§ **TASK REQUIREMENTS**: From the line bearing "NaLiNb2S4 in P-3m1, no." down to the final line of the records below, give every line again exactly and add nothing.

§ **RECORDS FOR THE EXERCISE**:
Simulation summary

NbCrN in P4/nmm, no. 129, +0.5% uniaxial strain along [110] by r2SCAN => mean transverse strain -0.095 %
Ag3Rh3Ir6Al4 in Cm by HSE06 => computed band gap 0.00 eV
CrAg2 in I4/mmm, no. 139 by PBEsol+DMFT => largest lasting moment of a d shell in the paramagnet 4.497 μB, largest instantaneous moment of a d shell 4.558 μB
Ru3Co2 in I4/mmm, no. 139, +2.4% uniaxial strain along [001], other dimensions held by HSE06 (remark: doubtful: the cells may be in different spin or electronic states, so their differences needn't come from the stated change) => magnetic moment 1.24 μB/atom
HfZrPtS3Se3 in Cm, no. 8 by PET-OMAD-S+D3(BJ) (machine-learned potential) => formation energy -1.11 eV/atom
WCu8 in I4/mmm, no. 139 by PBEsol => volume 12.0 Å³/atom
La2AlSi2 in Immm by GAM => computed band gap 0.00 eV
Cu2CoI4 in Fmm2, no. 42 by TPSS => magnetic moment 0.00 μB/atom
Cs3Na3Bi2 in P3m1, no. 156 by PET-OMAD-S (machine-learned potential) => formation energy -0.37 eV/atom
GaBr2I in P6_3/mmc, no. 194 by PBEsol => computed smallest direct gap 1.071 eV
C6H4ClN3 in P-1, no. 2, at 0.5 GPa by rVV10 (remark: doubtful) => hole mass (harmonic mean over directions) 4.273 m_e
MoIr3Si5 in P3m1, no. 156 by LDA => density of states within about 0.2 eV of the Fermi level 0.189 states/eV per atom
ScF3 in Pm-3m, no. 221, -3% uniaxial strain along [110] by LDA => computed smallest direct gap 6.805 eV
NaLiNb2S4 in P-3m1, no. 164 by LDA => computed band gap 0.55 eV
TaSi5Ge6 in C222 by PET-OMat-S (machine-learned potential) => bulk modulus 70 GPa
orthorhombic antiperovskite Sr3SiO, -2.4% biaxial strain in the (001) plane by HSE06 => computed smallest direct gap 0.738 eV [experiment: unstrained Sr3SiO (Pnma): band gap = 0.84 eV (powder, diffuse reflectance)]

§ **ANSWER TO THIS PROBLEM**:
NaLiNb2S4 in P-3m1, no. 164 by LDA => computed band gap 0.55 eV
TaSi5Ge6 in C222 by PET-OMat-S (machine-learned potential) => bulk modulus 70 GPa
orthorhombic antiperovskite Sr3SiO, -2.4% biaxial strain in the (001) plane by HSE06 => computed smallest direct gap 0.738 eV [experiment: unstrained Sr3SiO (Pnma): band gap = 0.84 eV (powder, diffuse reflectance)]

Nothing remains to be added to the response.